A follow-up experiment was done whereby rats were placed in the jars for several minutes and then saved and returned to their cages. This was done multiple times before giving them the final “sink or swim” test. This time all the rats held on as long as possible and swam on average longer than 60 hours before succumbing to exhaustion and drowning. This illustrated that by giving them hope previously the rats seemed to have the belief that if they chose to hold on they would eventually be saved. Their perseverance would be rewarded. This is the same in the human race and similar psychology is often used whereby people are able to choose a hard road to follow, as long as they have hope. In his book “Adrift: Seventy-six Days lost at Sea”, Steven Callahan describes the choice that made him the longest lasting sole survivor to be adrift in the sea, following his boat capsizing in 1982, 800 miles west of the Canary Islands. “I have overcome almost certain death. I now have a choice: to pilot myself to a new life or to give up and watch myself die. I choose to kick as long as I can”.
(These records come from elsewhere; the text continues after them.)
Relaxed structures: Ba3InSe4Cl

In Ba3InSe4Cl, one In atom in 4 was replaced by Cd, Sn or Hg. All runs used one cell of 36 atoms, in which the atoms and the lattice relaxed.

Ba3InSe4Cl (I4/mcm), relaxed in r2SCAN (our DFT code):
{"group": "I4/mcm", "cell": {"a": 8.606, "c": 15.211}, "sites": [["Ba", "4a", 0, 0, 0.25], ["Ba", "8h", 0.1539, 0.3461, 0], ["Cl", "4c", 0, 0, 0], ["In", "4b", 0, 0.5, 0.25], ["Se", "16l", 0.1613, 0.3387, 0.3576]]}

Ba3InSe4Cl (started in I4/mcm), relaxed in BEEF-vdW (VASP):
{"group": "Fmmm", "cell": {"a": 12.323, "b": 12.324, "c": 15.388}, "sites": [["Ba", "8f", 0.25, 0.25, 0.25], ["Ba", "8g", 0.1545, 0, 0], ["Ba", "8h", 0, 0.1544, 0.5], ["Cl", "8e", 0.25, 0.25, 0], ["In", "8i", 0, 0, 0.25], ["Se", "16m", 0, 0.1611, 0.1418], ["Se", "16n", 0.1611, 0, 0.3582]]}

Ba3InSe4Cl (started in I4/mcm), relaxed in r2SCAN+rVV10 (our DFT code):
{"group": "Fmmm", "cell": {"a": 12.059, "b": 12.06, "c": 15.141}, "sites": [["Ba", "8f", 0.25, 0.25, 0.25], ["Ba", "8g", 0.1527, 0, 0], ["Ba", "8h", 0, 0.1527, 0.5], ["Cl", "8e", 0.25, 0.25, 0], ["In", "8i", 0, 0, 0.25], ["Se", "16m", 0, 0.1627, 0.1426], ["Se", "16n", 0.1627, 0, 0.3574]]}

Ba3InSe4Cl (I4/mcm), relaxed in HSE06 (our DFT code):
{"group": "I4/mcm", "cell": {"a": 8.609, "c": 15.186}, "sites": [["Ba", "4a", 0, 0, 0.25], ["Ba", "8h", 0.1543, 0.3457, 0.5], ["Cl", "4c", 0, 0, 0], ["In", "4b", 0, 0.5, 0.25], ["Se", "16l", 0.1608, 0.3392, 0.1422]]}

Cd substituting for In in Ba3InSe4Cl (I4/mcm), 1 in 4, relaxed in r2SCAN (our DFT code):
{"group": "Amm2", "cell": {"a": 12.181, "b": 12.128, "c": 15.244}, "sites": [["Ba", "4c", 0.1538, 0, 0.251], ["Ba", "4c", 0.3461, 0, 0.7509], ["Ba", "4d", 0, 0.1546, 0.7497], ["Ba", "4e", 0.5, 0.1531, 0.2484], ["Ba", "8f", 0.2539, 0.2458, 0.9997], ["Cd", "2b", 0.5, 0, 0.0012], ["Cl", "8f", 0.2493, 0.2495, 0.7502], ["In", "2a", 0, 0, 0.0004], ["In", "2a", 0, 0, 0.5009], ["In", "2b", 0.5, 0, 0.4988], ["Se", "4c", 0.1612, 0, 0.8931], ["Se", "4c", 0.1618, 0, 0.6076], ["Se", "4c", 0.3362, 0, 0.1096], ["Se", "4c", 0.3381, 0, 0.393], ["Se", "4d", 0, 0.162, 0.107], ["Se", "4d", 0, 0.1626, 0.3939], ["Se", "4e", 0.5, 0.1617, 0.606], ["Se", "4e", 0.5, 0.1618, 0.8895]]}

Cd substituting for In in Ba3InSe4Cl (I4/mcm), 1 in 4, relaxed in PBEsol (our DFT code) (doubtful: it relaxed to a cell whose proportions differ from the given one's by over 8%):
{"group": "Amm2", "cell": {"a": 11.932, "b": 11.893, "c": 15.077}, "sites": [["Ba", "4c", 0.1517, 0, 0.2506], ["Ba", "4c", 0.3482, 0, 0.7509], ["Ba", "4d", 0, 0.1525, 0.7497], ["Ba", "4e", 0.5, 0.1512, 0.2485], ["Ba", "8f", 0.2538, 0.2459, 0.9988], ["Cd", "2b", 0.5, 0, 0.001], ["Cl", "8f", 0.2495, 0.2497, 0.751], ["In", "2a", 0, 0, 0.0006], ["In", "2a", 0, 0, 0.5007], ["In", "2b", 0.5, 0, 0.4991], ["Se", "4c", 0.164, 0, 0.8926], ["Se", "4c", 0.1649, 0, 0.6079], ["Se", "4c", 0.3341, 0, 0.1095], ["Se", "4c", 0.3352, 0, 0.3927], ["Se", "4d", 0, 0.165, 0.1074], ["Se", "4d", 0, 0.1655, 0.3934], ["Se", "4e", 0.5, 0.1642, 0.8897], ["Se", "4e", 0.5, 0.1645, 0.6067]]}

Cd substituting for In in Ba3InSe4Cl (I4/mcm), 1 in 4, relaxed in BEEF-vdW (VASP):
{"group": "Amm2", "cell": {"a": 12.345, "b": 12.295, "c": 15.416}, "sites": [["Ba", "4c", 0.1553, 0, 0.2509], ["Ba", "4c", 0.3454, 0, 0.7512], ["Ba", "4d", 0, 0.1555, 0.7497], ["Ba", "4e", 0.5, 0.1537, 0.2482], ["Ba", "8f", 0.2556, 0.2449, 0.9997], ["Cd", "2b", 0.5, 0, 0.0005], ["Cl", "8f", 0.2488, 0.2493, 0.7503], ["In", "2a", 0, 0, 0.0004], ["In", "2a", 0, 0, 0.5013], ["In", "2b", 0.5, 0, 0.4987], ["Se", "4c", 0.1611, 0, 0.8926], ["Se", "4c", 0.1617, 0, 0.6085], ["Se", "4c", 0.3356, 0, 0.1097], ["Se", "4c", 0.3381, 0, 0.3926], ["Se", "4d", 0, 0.1618, 0.1074], ["Se", "4d", 0, 0.1624, 0.3937], ["Se", "4e", 0.5, 0.1617, 0.6065], ["Se", "4e", 0.5, 0.1631, 0.8888]]}

Cd substituting for In in Ba3InSe4Cl (I4/mcm), 1 in 4, relaxed in r2SCAN+rVV10 (our DFT code):
{"group": "Amm2", "cell": {"a": 12.078, "b": 12.009, "c": 15.167}, "sites": [["Ba", "4c", 0.1522, 0, 0.2509], ["Ba", "4c", 0.3473, 0, 0.7509], ["Ba", "4d", 0, 0.1531, 0.7497], ["Ba", "4e", 0.5, 0.1518, 0.2483], ["Ba", "8f", 0.2531, 0.2461, 0], ["Cd", "2b", 0.5, 0, 0.0017], ["Cl", "8f", 0.2494, 0.2496, 0.7499], ["In", "2a", 0, 0, 0.0003], ["In", "2a", 0, 0, 0.5008], ["In", "2b", 0.5, 0, 0.4986], ["Se", "4c", 0.1625, 0, 0.8931], ["Se", "4c", 0.1633, 0, 0.6073], ["Se", "4c", 0.3347, 0, 0.1095], ["Se", "4c", 0.3367, 0, 0.393], ["Se", "4d", 0, 0.1635, 0.1069], ["Se", "4d", 0, 0.1642, 0.394], ["Se", "4e", 0.5, 0.163, 0.6059], ["Se", "4e", 0.5, 0.1631, 0.8901]]}

Cd substituting for In in Ba3InSe4Cl (I4/mcm), 1 in 4, relaxed in HSE06 (our DFT code):
{"group": "Amm2", "cell": {"a": 12.227, "b": 12.077, "c": 15.246}, "sites": [["Ba", "4c", 0.1537, 0, 0.2513], ["Ba", "4c", 0.3437, 0, 0.7498], ["Ba", "4d", 0, 0.1547, 0.7496], ["Ba", "4e", 0.5, 0.1537, 0.2485], ["Ba", "8f", 0.2513, 0.2447, 0.0002], ["Cd", "2b", 0.5, 0, 0.005], ["Cl", "8f", 0.2493, 0.2488, 0.7502], ["In", "2a", 0, 0, 0.0001], ["In", "2a", 0, 0, 0.5006], ["In", "2b", 0.5, 0, 0.4973], ["Se", "4c", 0.1602, 0, 0.8929], ["Se", "4c", 0.1605, 0, 0.6074], ["Se", "4c", 0.336, 0, 0.1113], ["Se", "4c", 0.3391, 0, 0.3919], ["Se", "4d", 0, 0.1614, 0.1076], ["Se", "4d", 0, 0.1626, 0.3935], ["Se", "4e", 0.5, 0.1584, 0.8893], ["Se", "4e", 0.5, 0.162, 0.6045]]}

Sn substituting for In in Ba3InSe4Cl (I4/mcm), 1 in 4, spin-polarized, relaxed in r2SCAN (our DFT code):
{"group": "Amm2", "cell": {"a": 12.179, "b": 12.172, "c": 15.315}, "sites": [["Ba", "4c", 0.1521, 0, 0.2525], ["Ba", "4c", 0.3455, 0, 0.7491], ["Ba", "4d", 0, 0.1544, 0.7503], ["Ba", "4e", 0.5, 0.1521, 0.2481], ["Ba", "8f", 0.2486, 0.2491, 0.4988], ["Cl", "8f", 0.2489, 0.2497, 0.7514], ["In", "2a", 0, 0, 0.0007], ["In", "2a", 0, 0, 0.5006], ["In", "2b", 0.5, 0, 0.4996], ["Se", "4c", 0.161, 0, 0.6076], ["Se", "4c", 0.1613, 0, 0.893], ["Se", "4c", 0.3346, 0, 0.111], ["Se", "4c", 0.3387, 0, 0.3925], ["Se", "4d", 0, 0.1613, 0.1079], ["Se", "4d", 0, 0.1619, 0.3939], ["Se", "4e", 0.5, 0.1619, 0.6063], ["Se", "4e", 0.5, 0.1633, 0.8871], ["Sn", "2b", 0.5, 0, 0.9997]]}

Sn substituting for In in Ba3InSe4Cl (I4/mcm), 1 in 4, spin-polarized, relaxed in PBEsol (our DFT code) (doubtful: it relaxed to a cell whose proportions differ from the given one's by over 8%):
{"group": "Amm2", "cell": {"a": 11.938, "b": 11.929, "c": 15.153}, "sites": [["Ba", "4c", 0.1502, 0, 0.2525], ["Ba", "4c", 0.3472, 0, 0.7492], ["Ba", "4d", 0, 0.1527, 0.7502], ["Ba", "4e", 0.5, 0.1499, 0.2477], ["Ba", "8f", 0.2486, 0.249, 0.499], ["Cl", "8f", 0.2488, 0.2497, 0.7513], ["In", "2a", 0, 0, 0.0005], ["In", "2a", 0, 0, 0.5005], ["In", "2b", 0.5, 0, 0.4996], ["Se", "4c", 0.1638, 0, 0.6079], ["Se", "4c", 0.1643, 0, 0.8928], ["Se", "4c", 0.332, 0, 0.1113], ["Se", "4c", 0.3359, 0, 0.3922], ["Se", "4d", 0, 0.164, 0.1082], ["Se", "4d", 0, 0.165, 0.3936], ["Se", "4e", 0.5, 0.1647, 0.6068], ["Se", "4e", 0.5, 0.1661, 0.887], ["Sn", "2b", 0.5, 0, 0.9996]]}

Sn substituting for In in Ba3InSe4Cl (I4/mcm), 1 in 4, spin-polarized, relaxed in BEEF-vdW (VASP):
{"group": "Amm2", "cell": {"a": 12.334, "b": 12.329, "c": 15.491}, "sites": [["Ba", "4c", 0.1529, 0, 0.2523], ["Ba", "4c", 0.345, 0, 0.7492], ["Ba", "4d", 0, 0.155, 0.7503], ["Ba", "4e", 0.5, 0.1528, 0.2481], ["Ba", "8f", 0.2482, 0.2488, 0.4989], ["Cl", "8f", 0.2487, 0.2496, 0.7512], ["In", "2a", 0, 0, 0.0007], ["In", "2a", 0, 0, 0.5006], ["In", "2b", 0.5, 0, 0.4996], ["Se", "4c", 0.1608, 0, 0.6082], ["Se", "4c", 0.1612, 0, 0.8925], ["Se", "4c", 0.3349, 0, 0.1116], ["Se", "4c", 0.3388, 0, 0.392], ["Se", "4d", 0, 0.1612, 0.1085], ["Se", "4d", 0, 0.1617, 0.3933], ["Se", "4e", 0.5, 0.1617, 0.6069], ["Se", "4e", 0.5, 0.1632, 0.8865], ["Sn", "2b", 0.5, 0, 0.9996]]}

Sn substituting for In in Ba3InSe4Cl (I4/mcm), 1 in 4, spin-polarized, relaxed in r2SCAN+rVV10 (our DFT code):
{"group": "Amm2", "cell": {"a": 12.064, "b": 12.059, "c": 15.243}, "sites": [["Ba", "4c", 0.1509, 0, 0.2526], ["Ba", "4c", 0.3467, 0, 0.7491], ["Ba", "4d", 0, 0.1532, 0.7502], ["Ba", "4e", 0.5, 0.1509, 0.248], ["Ba", "8f", 0.2487, 0.2492, 0.4991], ["Cl", "8f", 0.249, 0.2498, 0.7511], ["In", "2a", 0, 0, 0.0006], ["In", "2a", 0, 0, 0.5005], ["In", "2b", 0.5, 0, 0.4996], ["Se", "4c", 0.1624, 0, 0.6074], ["Se", "4c", 0.1627, 0, 0.8931], ["Se", "4c", 0.333, 0, 0.1107], ["Se", "4c", 0.3373, 0, 0.3927], ["Se", "4d", 0, 0.1627, 0.1078], ["Se", "4d", 0, 0.1634, 0.3941], ["Se", "4e", 0.5, 0.1633, 0.6062], ["Se", "4e", 0.5, 0.1649, 0.8875], ["Sn", "2b", 0.5, 0, 0.9997]]}

Sn substituting for In in Ba3InSe4Cl (I4/mcm), 1 in 4, spin-polarized, relaxed in HSE06 (our DFT code):
{"group": "Amm2", "cell": {"a": 12.182, "b": 12.175, "c": 15.291}, "sites": [["Ba", "4c", 0.1526, 0, 0.2524], ["Ba", "4c", 0.3451, 0, 0.7491], ["Ba", "4d", 0, 0.1549, 0.7502], ["Ba", "4e", 0.5, 0.1526, 0.248], ["Ba", "8f", 0.2483, 0.2489, 0.4982], ["Cl", "8f", 0.2487, 0.2497, 0.752], ["In", "2a", 0, 0, 0.0007], ["In", "2a", 0, 0, 0.5007], ["In", "2b", 0.5, 0, 0.4996], ["Se", "4c", 0.1605, 0, 0.6078], ["Se", "4c", 0.1607, 0, 0.8929], ["Se", "4c", 0.3354, 0, 0.1113], ["Se", "4c", 0.3392, 0, 0.3925], ["Se", "4d", 0, 0.1608, 0.1081], ["Se", "4d", 0, 0.1613, 0.3938], ["Se", "4e", 0.5, 0.1615, 0.6064], ["Se", "4e", 0.5, 0.1626, 0.8868], ["Sn", "2b", 0.5, 0, 0.9996]]}

Hg substituting for In in Ba3InSe4Cl (I4/mcm), 1 in 4, relaxed in r2SCAN (our DFT code):
{"group": "Amm2", "cell": {"a": 12.165, "b": 12.14, "c": 15.252}, "sites": [["Ba", "4c", 0.1528, 0, 0.2518], ["Ba", "4c", 0.3461, 0, 0.7504], ["Ba", "4d", 0, 0.1543, 0.7497], ["Ba", "4e", 0.5, 0.1528, 0.2479], ["Ba", "8f", 0.2536, 0.246, 0.9987], ["Cl", "8f", 0.2494, 0.2498, 0.751], ["Hg", "2b", 0.5, 0, 0.001], ["In", "2a", 0, 0, 0.0007], ["In", "2a", 0, 0, 0.5006], ["In", "2b", 0.5, 0, 0.4994], ["Se", "4c", 0.1614, 0, 0.8932], ["Se", "4c", 0.1618, 0, 0.6075], ["Se", "4c", 0.3361, 0, 0.1108], ["Se", "4c", 0.3384, 0, 0.3929], ["Se", "4d", 0, 0.1618, 0.1075], ["Se", "4d", 0, 0.1623, 0.3936], ["Se", "4e", 0.5, 0.1617, 0.8883], ["Se", "4e", 0.5, 0.162, 0.6061]]}

Hg substituting for In in Ba3InSe4Cl (I4/mcm), 1 in 4, relaxed in PBEsol (our DFT code) (doubtful: it relaxed to a cell whose proportions differ from the given one's by over 8%):
{"group": "Amm2", "cell": {"a": 11.926, "b": 11.905, "c": 15.079}, "sites": [["Ba", "4c", 0.1511, 0, 0.2514], ["Ba", "4c", 0.348, 0, 0.7506], ["Ba", "4d", 0, 0.1524, 0.7497], ["Ba", "4e", 0.5, 0.1509, 0.248], ["Ba", "8f", 0.2539, 0.2458, 0.9982], ["Cl", "8f", 0.2495, 0.25, 0.7516], ["Hg", "2b", 0.5, 0, 0.0008], ["In", "2a", 0, 0, 0.0006], ["In", "2a", 0, 0, 0.5006], ["In", "2b", 0.5, 0, 0.4996], ["Se", "4c", 0.164, 0, 0.8925], ["Se", "4c", 0.1649, 0, 0.6078], ["Se", "4c", 0.3336, 0, 0.1105], ["Se", "4c", 0.3355, 0, 0.3927], ["Se", "4d", 0, 0.1647, 0.1077], ["Se", "4d", 0, 0.1653, 0.3933], ["Se", "4e", 0.5, 0.1646, 0.8887], ["Se", "4e", 0.5, 0.1646, 0.6067]]}

Hg substituting for In in Ba3InSe4Cl (I4/mcm), 1 in 4, relaxed in BEEF-vdW (VASP):
{"group": "Amm2", "cell": {"a": 12.335, "b": 12.286, "c": 15.449}, "sites": [["Ba", "4c", 0.1538, 0, 0.252], ["Ba", "4c", 0.3454, 0, 0.7505], ["Ba", "4d", 0, 0.1552, 0.7496], ["Ba", "4e", 0.5, 0.1533, 0.2475], ["Ba", "8f", 0.2546, 0.2453, 0.9986], ["Cl", "8f", 0.249, 0.2497, 0.751], ["Hg", "2b", 0.5, 0, 0.0013], ["In", "2a", 0, 0, 0.0006], ["In", "2a", 0, 0, 0.5012], ["In", "2b", 0.5, 0, 0.4991], ["Se", "4c", 0.1612, 0, 0.8927], ["Se", "4c", 0.1617, 0, 0.6083], ["Se", "4c", 0.3348, 0, 0.1117], ["Se", "4c", 0.3385, 0, 0.3925], ["Se", "4d", 0, 0.1617, 0.1078], ["Se", "4d", 0, 0.1624, 0.3936], ["Se", "4e", 0.5, 0.1619, 0.6064], ["Se", "4e", 0.5, 0.1625, 0.887]]}

Hg substituting for In in Ba3InSe4Cl (I4/mcm), 1 in 4, relaxed in r2SCAN+rVV10 (our DFT code):
{"group": "Amm2", "cell": {"a": 12.05, "b": 12.029, "c": 15.173}, "sites": [["Ba", "4c", 0.1516, 0, 0.2515], ["Ba", "4c", 0.3475, 0, 0.7507], ["Ba", "4d", 0, 0.1529, 0.7499], ["Ba", "4e", 0.5, 0.1515, 0.2477], ["Ba", "8f", 0.2535, 0.2465, 0.9988], ["Cl", "8f", 0.2494, 0.25, 0.7509], ["Hg", "2b", 0.5, 0, 0.0006], ["In", "2a", 0, 0, 0.0007], ["In", "2a", 0, 0, 0.5007], ["In", "2b", 0.5, 0, 0.4994], ["Se", "4c", 0.1628, 0, 0.8932], ["Se", "4c", 0.1634, 0, 0.6074], ["Se", "4c", 0.3347, 0, 0.1102], ["Se", "4c", 0.3369, 0, 0.3931], ["Se", "4d", 0, 0.1631, 0.1074], ["Se", "4d", 0, 0.164, 0.3941], ["Se", "4e", 0.5, 0.1632, 0.6061], ["Se", "4e", 0.5, 0.1636, 0.8888]]}

Hg substituting for In in Ba3InSe4Cl (I4/mcm), 1 in 4, relaxed in HSE06 (our DFT code):
{"group": "Amm2", "cell": {"a": 12.178, "b": 12.134, "c": 15.235}, "sites": [["Ba", "4c", 0.1533, 0, 0.2518], ["Ba", "4c", 0.3453, 0, 0.7497], ["Ba", "4d", 0, 0.1548, 0.7497], ["Ba", "4e", 0.5, 0.1537, 0.2486], ["Ba", "8f", 0.2533, 0.2464, 0.9979], ["Cl", "8f", 0.2493, 0.2497, 0.7519], ["Hg", "2b", 0.5, 0, 0.0023], ["In", "2a", 0, 0, 0.0008], ["In", "2a", 0, 0, 0.5008], ["In", "2b", 0.5, 0, 0.4992], ["Se", "4c", 0.1609, 0, 0.8934], ["Se", "4c", 0.1611, 0, 0.6078], ["Se", "4c", 0.3365, 0, 0.111], ["Se", "4c", 0.3392, 0, 0.3923], ["Se", "4d", 0, 0.1611, 0.1079], ["Se", "4d", 0, 0.1618, 0.3935], ["Se", "4e", 0.5, 0.1591, 0.8874], ["Se", "4e", 0.5, 0.162, 0.6056]]}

In the second experiment, the experience of the rats had taught them that they had some control (however illusory as it was) over the outcome. This presumably lead them to think that a rescue was just around the corner. The rats, like Callahan, seemed to make a choice based on hope.
This reminds me of a quote in Viktor Frankl’s amazing book about surviving Auschwitz, Man’s Search For Meaning: “Everything can be taken from man but one thing: the last of the human freedoms—to choose one’s attitude in any given set of circumstance, to choose one’s own way.”